Washington, DC, May 22, 2017—The Whiting Foundation has awarded the Council on Library and Information Resources (CLIR) $170,000 to design, implement, and launch a prototype Digital Library of the Middle East (DLME). CLIR will work closely with its primary organizational partner on the DLME, The Antiquities Coalition, and with five universities to create a proof of concept for an interoperable, large-scale digital library of cultural artifacts from the Middle East and North Africa. Stanford University Libraries and its IT department will be the principal technical partners on building the prototype.
Along with the horrific loss of life and human suffering in the region, the cultural heritage of many nations in the Middle East and North Africa is under severe threat from destruction, looting, illegal trafficking, and terrorism. The DLME aims to help remediate this crisis by creating a globally available resource in partnership with collaborators throughout the region that provides detailed descriptions and images of artifacts, along with information about the objects’ history, ownership, and legal status.
The prototype, which focuses on collections held in the United States, is a first step in developing a technical platform that can be used to aggregate collections globally. Some 100,000 objects, including text, video, photographs, archives, manuscripts, and maps illuminating the history of the Middle East and North Africa, will be included in the proof of concept. It will leverage many of the open source tools that have been developed and tested over the last decade through the open source digital library community. The prototype will be available in English and Arabic; the DLME is currently engaging with and preparing partnerships at museums and other cultural institutions throughout the Middle East and North Africa.
“The Whiting Foundation grant is pivotal to the DLME project,” said CLIR president Charles Henry, a principal investigator on the grant. “It provides the support for our technical proof of concept, without which the project could not advance. The work funded by the Foundation will allow us to shape and define the future elements of the DLME and is thus essential to the success of this extraordinary, international effort of cultural cohesion.”
In addition to the technical effort, the project will create three exhibitions based on the DLME. Each will be devised for specific audiences, such as scholars, K-12 students, and the engaged public, to create user cases and test functionality.
“The DLME will offer an interactive suite of sophisticated content, applications, and tools that responds to human curiosity, whether by a high school student in New Jersey, a college student in Jordan, or a scholar at one of the world’s great universities,” said Peter Herdrich, co-founder of The Antiquities Coalition and a principal investigator on the grant project. “This is a solution that will make a difference in many ways.”

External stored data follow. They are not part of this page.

PBEsol run on tetragonal Al3NiPt4 (I4/mmm, #139) finished: DOS within ~0.4 eV of EF = 0.415 states/eV per atom, VRH shear modulus G = 85.51 GPa, Hill-averaged Young's modulus = 227.2 GPa, highest Gamma-point phonon wavenumber of the calculated cell = 353.8 cm⁻¹, Poisson's ratio from the Hill-averaged bulk and shear moduli = 0.329, speed of sound (longitudinal, polycrystalline) = 4.917 km/s
PBEsol+SOC run on orthorhombic GdLuCo2Si2 (Imma, #74) finished: DOS within ~0.4 eV of EF = 0.798 states/eV per atom, maximum local spin moment = 6.829 μB, highest atom-resolved orbital moment mL in absolute value = 0.025 μB
HSE06 run on trigonal WMoCuAl9 (P312, #149) finished: DOS within ~0.4 eV of EF = 0.391 states/eV per atom
HSE12s run on orthorhombic MoW2Co (Ama2, #40) finished: DOS within ~0.4 eV of EF = 0.386 states/eV per atom, degree of spin polarisation around EF = 1.68 %, maximum local spin moment = 2.608 μB
r2SCAN+SOC run on monoclinic ScInZr4N6 (C2/m, #12) finished: DOS within ~0.4 eV of EF = 0.225 states/eV per atom
LDA run on monoclinic Ca2Co2BSi (C2/m, #12) finished: DOS within ~0.4 eV of EF = 0.561 states/eV per atom
LDA run on tetragonal TaNb2Mo2Rh (I4mm, #107), external pressure of 8 GPa finished: DOS within ~0.4 eV of EF = 0.685 states/eV per atom
PBEsol run on LuTi2Al4 (I4/mmm) finished: DOS within ~0.4 eV of EF = 0.908 states/eV per atom, VRH shear modulus G = 67.36 GPa, Hill-averaged Young's modulus = 165.8 GPa, c11 = 171.8 GPa, c12 = 86.89 GPa, c13 = 61.85 GPa
SG4 run on Pt2Ag3Au3 (Fmmm) finished: DOS within ~0.4 eV of EF = 0.380 states/eV per atom, highest Gamma-point phonon wavenumber of the calculated cell = 191.1 cm⁻¹
LDA run on ZrTa2AlC2 (P63mc) finished: DOS within ~0.4 eV of EF = 0.305 states/eV per atom
r2SCAN+D3(BJ) run on monoclinic Hf2ZrTe3S2Se (Cm, #8) finished: DOS within ~0.4 eV of EF = 0.169 states/eV per atom, E_mix (ref. Hf2ZrS5Se and Hf2ZrTe5Se, both Cm) = 13.87 meV/atom
HSE06 run on tetragonal CdInGa4 (I-4m2, #119) finished: DOS within ~0.4 eV of EF = 0.348 states/eV per atom
PBEsol run on monoclinic CoAgTe4 (P2/m, #10) finished: DOS within ~0.4 eV of EF = 0.538 states/eV per atom, highest Gamma-point phonon wavenumber of the calculated cell = 244.1 cm⁻¹
PBEsol run on Sc4Te5S (P-1) finished: DOS within ~0.4 eV of EF = 0.186 states/eV per atom, highest Gamma-point phonon wavenumber of the calculated cell = 269.4 cm⁻¹, E_mix (ref. Sc2S3 and Sc2Te3, both C2/c) = 25.6 meV/atom
HSE06 run on Y4PSbBi2 (P2/m) finished: DOS within ~0.4 eV of EF = 0.115 states/eV per atom
HSE06 run on HfNbWAl9 (Fmm2) finished: DOS within ~0.4 eV of EF = 0.143 states/eV per atom
r²SCAN run on rock-salt HfN finished: DOS within ~0.4 eV of EF = 0.288 states/eV per atom, VRH shear modulus G = 171.6 GPa, Hill-averaged Young's modulus = 430.5 GPa, c11 = 639.1 GPa, c12 = 119.0 GPa, c44 = 129.1 GPa; vs experiment: shear modulus = 174 GPa (rock salt), Young's modulus = 530 GPa (fcc), C11 = 679 GPa (295 K, neutron scattering), C12 = 119 GPa (rock salt), C44 = 150 GPa (295 K, neutron scattering)
HISS run on monoclinic V2Pd8NiRu (C2/m, #12) finished: DOS within ~0.4 eV of EF = 0.610 states/eV per atom
r²SCAN run on Fe6MnPdB4 (Amm2) finished: DOS within ~0.4 eV of EF = 0.483 states/eV per atom, degree of spin polarisation around EF = -38.53 %, highest Gamma-point phonon wavenumber of the calculated cell = 537.5 cm⁻¹, maximum local spin moment = 2.767 μB, E_mix (ref. Fe3MnB2 and Fe3PdB2, both Fmm2) = 0.535 meV/atom
PBEsol run on tetragonal Ta7NbPt4 (I4mm, #107) finished: DOS within ~0.4 eV of EF = 0.778 states/eV per atom, VRH shear modulus G = 79.23 GPa, Hill-averaged Young's modulus = 213.4 GPa, highest Gamma-point phonon wavenumber of the calculated cell = 219.1 cm⁻¹, E_mix (ref. Nb2Pt and Ta2Pt, both P4/nmm) = -5.362 meV/atom, Poisson's ratio from the Hill-averaged bulk and shear moduli = 0.347
SG4 run on orthorhombic Nb6Mo2WPt3 (Immm, #71) (remark: doubtful: the cells may differ in a second way, such as a distortion that only some of them made, so their differences needn't come from the stated change) finished: DOS within ~0.4 eV of EF = 1.018 states/eV per atom
PBEsol run on orthorhombic AuCu4In2Sn (Pmm2, #25) finished: DOS within ~0.4 eV of EF = 0.376 states/eV per atom, highest Gamma-point phonon wavenumber of the calculated cell = 253.9 cm⁻¹
PBEsol run on PtPd2Zn (Pmmm) finished: DOS within ~0.4 eV of EF = 0.826 states/eV per atom, VRH shear modulus G = 51.54 GPa, Hill-averaged Young's modulus = 142.6 GPa, highest Gamma-point phonon wavenumber of the calculated cell = 251.4 cm⁻¹, Poisson's ratio from the Hill-averaged bulk and shear moduli = 0.383, speed of sound (longitudinal, polycrystalline) = 4.457 km/s
LDA run on trigonal Sc5YN6 (P-3m1, #164) finished: DOS within ~0.4 eV of EF = 0.043 states/eV per atom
DFT-PBEsol predicts that cubic PbHfO3 (Pm-3m) has a compression modulus of 181 GPa. In the lab, PbHfO3 (orthorhombic perovskite, Pbam) shows a bulk modulus of 142 GPa.
DFT-PBE predicts that ordered NaMg0.5Cd0.5 (P63/mmc) has a compression modulus of 20 GPa.
AM05 predicts that rocksalt tin telluride (Fm-3m) has a compression modulus of 45 GPa. In experiments on it, the bulk modulus is 37.8 GPa (isotropic average of measured elastic constants).
MACE-MPA-0 (machine-learned potential) gives NiCu (P4/mmm) (keeping the AuCu lattice) a compression modulus of 20 GPa.
DFT-PBE predicts that TaSiC2 (P63mc) has a compression modulus of 199 GPa.
MACE-MPA-0 (machine-learned potential) gives TiWSi4 (Cmmm) a compression modulus of 212 GPa.
DFT (LDA) gives ordered Hg0.5Zn0.5S (P3m1) a compression modulus of 73 GPa.
PET-OMat-S (machine-learned potential) predicts that BiGaS3 (P21/m) has a compression modulus of 18 GPa.
DFT-PBEsol gives VMn2Sn (Fm-3m) (remark: doubtful) a compression modulus of 213 GPa.
GFN1-xTB (tight binding) gives copper (Cu) a compression modulus of 72 GPa. As measured, it has a bulk modulus of 140 GPa (293 K, soft).
DFT-PBEsol predicts that niobium diboride (NbB2) (P6/mmm) (keeping the VB2 lattice) has a compression modulus of 567 GPa.
DFT-PBEsol predicts that CaSnS2 (Cmmm) has a compression modulus of 61 GPa.
MACE-MPA-0 (machine-learned potential) predicts that Co4GePt (P-6m2) has a compression modulus of 209 GPa.
DFT-PBEsol predicts that Mg4N (Pm-3m) has a compression modulus of 65 GPa.
Stillinger-Weber (force field) gives Zn5S4Te (R3m) a compression modulus of 106 GPa.
PET-OMat-S (machine-learned potential) predicts that trigonal Se (P3221) has a compression modulus of 8 GPa. Experimentally, it has a bulk modulus of 9.1 GPa (hexagonal, 298 K).
MACE-MPA-0 (machine-learned potential) predicts that PtNi2TeO6 (R3) has a compression modulus of 153 GPa.
PET-OMat-S (machine-learned potential) gives ordered InSb0.25As0.75 (P-43m) a compression modulus of 45 GPa.
PET-OMAD-S+D3(BJ) (machine-learned potential) predicts that Sb3InS3Se3 (R3m) has a compression modulus of 47 GPa.
DFT-PBE predicts that WCo2Al (P4/mmm) has a compression modulus of 228 GPa.
DFT-PBE predicts that AlNb (P4/mmm) (keeping the AlMn lattice) has a compression modulus of 335 GPa.
DFT (LDA) gives MgBeO2 (P3m1) a compression modulus of 156 GPa.
DFT-PBE predicts that CaF2-type nickel disilicide has a compression modulus of 145 GPa.
Stillinger-Weber (force field) predicts that ordered Cd0.5Zn0.5Se (R3m) has a compression modulus of 60 GPa.
PET-OMat-S+D3(BJ) (machine-learned potential) gives ordered Sn0.5Si2.5N4 (Pm) a compression modulus of 169 GPa.
DFT (r2SCAN) gives tungsten disulfide (WS2) (Fd-3m) a compression modulus of 84 GPa. Experimentally, WS2 (P63/mmc) has a bulk modulus of 61 GPa.
SevenNet-0 (machine-learned potential) predicts that CeSnO4 (C2/c) has a compression modulus of 138 GPa.
DFT-PBEsol predicts that In2GaP2As (I-4m2) has a compression modulus of 67 GPa.
DFT-PBE predicts that SnGe (F-43m) has a compression modulus of 46 GPa.
DFT-PBE gives nickel germanide (NiGe) (P63/mmc) a compression modulus of 137 GPa.
GFN1-xTB (tight binding) predicts that cubic titanium carbide has a compression modulus of 273 GPa. Measurements on it find a bulk modulus of 242 GPa (NaCl structure, from elastic constants).
rev-vdW-DF2 predicts that LiPdAl2 (Fm-3m) (under 5 GPa pressure) has a compression modulus of 130 GPa.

“The world needs a Digital Library of the Middle East to break down the barriers separating digital repositories and make this rich heritage easier to discover and explore,” said Daniel Reid, executive director of The Whiting Foundation. “This ambitious international project promises to bring cultural treasures housed at museums and libraries in the Americas, Europe, and Asia back to the people of the region where they were forged, and to guide students and scholars from around the globe to the institutions in the Middle East that safeguard its history and culture. The Whiting Foundation is proud to support such an important effort in its early stages.”
Initial partners include Johns Hopkins University, Princeton University, Stanford University, University of Pennsylvania, and Yale University.
CLIR expects to launch the prototype by the end of 2017.
For more information on the DLME, visit https://www.clir.org/initiatives-partnerships/DLME.
The Council on Library and Information Resources (CLIR) is an independent, nonprofit organization that forges strategies to enhance research, teaching, and learning environments in collaboration with libraries, cultural institutions, and communities of higher learning.
The Antiquities Coalition is leading the global fight against cultural racketeering: the illicit trade in antiquities by organized criminals and terrorist organizations. The Coalition’s innovative and practical solutions tackle crimes against heritage head on, empowering communities and countries in crisis.
The Whiting Foundation supports literature and the humanities. We believe that it is imperative that the collective treasures of history and memory be passed on to the future with as little loss as we can manage. Recognizing that irreplaceable cultural heritage is being destroyed at an alarming rate around the globe, we are committed to supporting local stewards of human culture around the globe as part of this shared endeavor.